Multispecies Reactive Transport in a Microporous Rock: Impact of Flow Heterogeneity and Reversibility of Reaction

Abstract We study the impact of pore space heterogeneity on mixing and reaction in porous media. We simulate the parallel injection of two streams of reactants at different pH in a three‐dimensional microporous consolidated rock whose pore space was resolved by differential micro‐CT imaging. As an exemplar of a heterogeneous medium, we consider the pore structure obtained from a Portland carbonate sample. We use direct numerical simulation to study the coupled impact of flow heterogeneity, characterized by a wide distribution of velocities and chemical reversibility on multispecies reaction. The flow field is found from the Darcy‐Brinkman equation while the advection‐diffusion equation describes transport, which is coupled to a general multispecies geochemical solver for homogeneous reactions; precipitation, and dissolution are ignored. We observe a highly nonuniform spatial distribution of concentration and rates of formation and consumption.
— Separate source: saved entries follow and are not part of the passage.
When Mg3NiO4 (P4/mmm) is calculated with r²SCAN+U, the highest magnetic moment on any atom is 1.66 μ_B, the saturation magnetisation μ_0M_s is 0.00 T and the energy of the lowest non-ferromagnetic order relative to the ferromagnetic state is -84 meV per magnetic atom.
When O1-cobalt(IV) oxide (P3̄m1, No. 164) is calculated with r²SCAN+U, the theoretical VBM–CBM gap is 1.36 eV.
When AlC₂LiN₄ (C2/m, No. 12) is calculated with HSE, the V/N is 9.8 Å3/atom.
When BeBr₂Li₂Te (R3m, No. 160) is calculated with diffusion Monte Carlo on cohesion (with LDA's fixed nodes, against r²SCAN), the DMC correction to the cohesive energy is 0.04 eV/atom.
We ran r²SCAN on Nb2CoB2H (P4/mbm) and found that its V/N is 9.6 Å3/atom.
When LiFeSe2 (I-42d) is calculated with r²SCAN+rVV10, the highest magnetic moment on any atom is 3.48 μ_B, the saturation magnetisation μ_0M_s is 0.00 T and the energy of the lowest non-ferromagnetic order relative to the ferromagnetic state is -455.8 meV per magnetic atom.
We ran r²SCAN+U on CoCuF₆ (C2/c, No. 15) and found that its V/N is 11.0 Å3/atom.
We ran GGA-PBE on CsS₆Sn₂Y (P6₃/mcm, No. 193) and found that its net spin moment is 0.00 Bohr magnetons per atom.
We ran r²SCAN on U6Co9B4 (P6/mmm) and found that its highest magnetic moment on any atom is 1.60 μ_B, its saturation magnetisation μ_0M_s is 0.21 T, its Fermi-level spin polarization magnitude is 39 % and its energy of the lowest non-ferromagnetic order relative to the ferromagnetic state is -30 meV per magnetic atom.
When NaLuOsH6 (F-43m) is calculated with HSE, the theoretical lowest direct bandgap is 4.23 eV.
We ran HSE on IrSbTe (Pca2₁, No. 29) and found that its theoretical VBM–CBM gap is 1.07 eV.
When Cd₃Sm (R3̄m, No. 166) is calculated with r²SCAN, the ρ is 8.30 g/cm^3, the energy relative to the most stable decomposition products is 59 meV/atom and the DOS at the Fermi level is 0.89 per eV per atom.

Simulation summary

At the r²SCAN level, rhombohedral SnBi2ZrO6 (R3) shows a directional harmonic mean hole mass ⟨1/m_h*⟩⁻¹ of 0.783 m_0.
At the BEEF-vdW level, rhombohedral GaAl4N2P3 (R3m) (-1.6% biaxial strain in the (10-10) plane) shows an average volume per atom of 16.4 Å3/atom.
According to GGA-PBEsol, tetragonal Hf4FeZn3 (P4/mmm) (spins alternating (110) planes) has a calculated density of 12.04 g/cm³ and an average nearest-neighbor distance of 2.769 angstrom.
At the GGA-PBEsol level, TiMnIrGe (F-43m) shows a lowest zone-centre optic mode frequency (negative when imaginary) of 201.6 cm^-1.
At the r2SCAN+rVV10 level, monoclinic HfZr2TaTe8 (C2/m) shows an average volume per atom of 29.9 Å3/atom.
According to GGA-PBEsol, cubic RhMn (Pm-3m) has an elastic Debye temperature θ_D of 436.5 K.
At the HSE level, orthorhombic Cd3ZnO4 (Cmmm) (remark: doubtful: it includes the strain energy of another functional's geometry) shows an E_f of -1.10 eV per atom.
At the MS-PBEl level, orthorhombic Ba3GeAlSn2 (Imm2) shows a computed bandgap of 0.00 eV.
According to SCAN+rVV10, carbon dioxide-I (remark: doubtful) has a directional harmonic mean hole mass ⟨1/m_h*⟩⁻¹ of 3.919 m_0.
At the MACE-MPA-0 (machine-learned potential) level, rhombohedral Rb2InBiI6 (R3) shows a polycrystalline shear modulus in the Voigt-Reuss-Hill approximation of 3.80 GPa, an E_VRH of 10.31 GPa, an elastic stiffness constant C11 of 19.34 GPa, an elastic stiffness constant C12 of 10.93 GPa, an elastic stiffness constant C13 of 10.41 GPa and an elastic stiffness constant C33 of 11.28 GPa.
According to rSCAN, triclinic C4H4Cl2 (P-1) has a directional harmonic mean hole mass ⟨1/m_h*⟩⁻¹ of 3.481 m_0.
At the HSE06+D3 level, 1T-stannic selenide (P-3m1) (-0.75% biaxial strain in the (10-10) plane) shows a computed minimum direct band gap of 1.917 eV, a directional harmonic mean hole mass ⟨1/m_h*⟩⁻¹ of 0.411 m_0, a strain energy E_s of 0.264 meV per atom and a ⟨σ_∥⟩ (tension positive) of -0.497 GPa. In experiments on unstrained SnSe2 (CdI2 type, P-3m1), the smallest direct gap is 1.97 eV (single crystal, 77 K, allowed direct transitions, optical absorption edge).
According to rSCAN, trigonal PbSi5C3Ge3 (P3m1) has an average volume per atom of 16.0 Å3/atom.
At the GGA-PBEsol level, trigonal Nb3TiC2Ge2 (P3m1) shows an average volume per atom of 13.8 Å3/atom.
At the MACE-MPA-0 (machine-learned potential) level, CaCd (Pnma) shows an average volume per atom of 30.1 Å3/atom.
According to AM05, trigonal K6OSe2 (P-3m1) (+3% shear strain between [1-100] and [0001]) has a computed bandgap of 1.66 eV.
At the SG4 level, monoclinic In3Al2P2N2As (Pm) (+2% uniaxial strain along [001]) shows a computed bandgap of 0.00 eV.
At the GGA-PBEsol level, hexagonal Zr5Ge (P-62m) (remark: without LO-TO splitting) shows a highest phonon wavenumber at q = 0 (without LO–TO splitting) of 198 cm^-1.
According to GGA-PBEsol, hexagonal Nb12AlSi5C6 (P-62m) has an average volume per atom of 13.7 Å3/atom.
According to GGA-PBEsol, monoclinic TaTi3P4 (C2) has an average volume per atom of 15.2 Å3/atom.
At the MACE-MPA-0 (machine-learned potential) level, Fe2Co3Ge (P-3m1) shows an average volume per atom of 11.7 Å3/atom.
At the GGA-PBEsol level, tetragonal potassium monouranate (I4/mmm) shows a lowest zone-centre optic mode frequency (negative when imaginary) of 92.00 cm^-1, a mean high-frequency relative permittivity of 3.847, an orientationally averaged refractive index in the long-wavelength limit of 1.961 and a n_e − n_o of -0.277.
According to GGA-PBEsol, tetragonal Ba2Zr2S5 (P4/mmm) has a computed bandgap of 0.00 eV.
According to GGA-PBEsol, UPtSb (P63/mmc) has a spin polarization P close to the Fermi level of 32.43 %, a polycrystalline shear modulus in the Voigt-Reuss-Hill approximation of 33.78 GPa, an E_VRH of 94.12 GPa, an elastic stiffness constant C11 of 188.0 GPa, an elastic stiffness constant C12 of 166.0 GPa and an elastic stiffness constant C13 of 91.21 GPa.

When a complex of a hydrogen interstitial defect and a hydrogen interstitial defect (Hᵢ–Hᵢ) in tungstenite (tungsten disulfide) [P6₃/mmc, no. 194] (2H polytype, at the measured lattice, charge 0, atom: S with 3 W at 2.38 to 2.40 Å, 2.1 Å from the defect) is calculated with r2SCAN ΔSCF (remark: such values missed their lab check, which had only other elements), the S 2p binding energy shift with respect to the pristine bulk is 0.07 eV, the S 2p initial-state CLS vs. defect-free bulk is 0.05 eV and the ΔEB(S 2p) due to final-state effects (vs. the pristine host) is 0.02 eV.

When a complex of sulfur at a substitutional site and tellurium at a substitutional site (S(Si)–Te(Si)) in Si (silicon) (charge +2, atom: S with 3 Si at 2.28 to 2.29 Å, part of the defect) is calculated with HSE06 ΔSCF on r2SCAN geometries (remark: such values missed their lab check, which had only other elements; one k-point can split like atoms by about 0.3 eV; less sure, as charge may have moved towards the hole), the S 2p XPS chemical shift vs. S on the Si site (q = 0) is 0.48 eV.

When a complex of oxygen at the sulfur position and oxygen at the sulfur position (O(S)–O(S)) in 2H-molybdenum disulphide (2H polytype, at the measured lattice, charge 0, atom: S with 3 Mo at 2.39 to 2.41 Å, 5.5 Å from the defect) is calculated with r2SCAN ΔSCF (remark: such values missed their lab check, which had only other elements), the S 2p binding energy shift with respect to the pristine bulk is 0.05 eV, the S 2p initial-state CLS vs. defect-free bulk is 0.05 eV and the ΔEB(S 2p) due to final-state effects (vs. the pristine host) is 0.00 eV.

When a complex of aluminum at the silicon position and sulfur at the oxygen position (Al(Si)–S(O)) in alpha-quartz silica [P3₂21, no. 154] (charge -1, atom: S with 1 Si at 2.03 Å and 1 Al at 2.21 Å, part of the defect) is calculated with PBEsol ΔSCF on r2SCAN geometries (remark: such values missed their lab check, which had only other elements), the S 2p XPS chemical shift vs. S on the O site (q = 0) is -1.73 eV.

For advection‐dominated transport, the heterogeneous flow field leads to significant transverse mixing in macropores at early times, followed by a slower mixing driven by diffusion between macropore and micropore regions. The effective rates of formation and consumption are species‐dependent and distinct in macroporosity and microporosity: while some species reach an asymptotic rate in well‐mixed regions, others still show a transient nonmonotonic behavior as a consequence of incomplete mixing. Our findings have important implications for the understanding of time‐ and space‐dependent reaction rate behavior: the coupled impact of pore space heterogeneity and reversible reactions need to be taken into account as key determinants to describe multispecies reactive transport.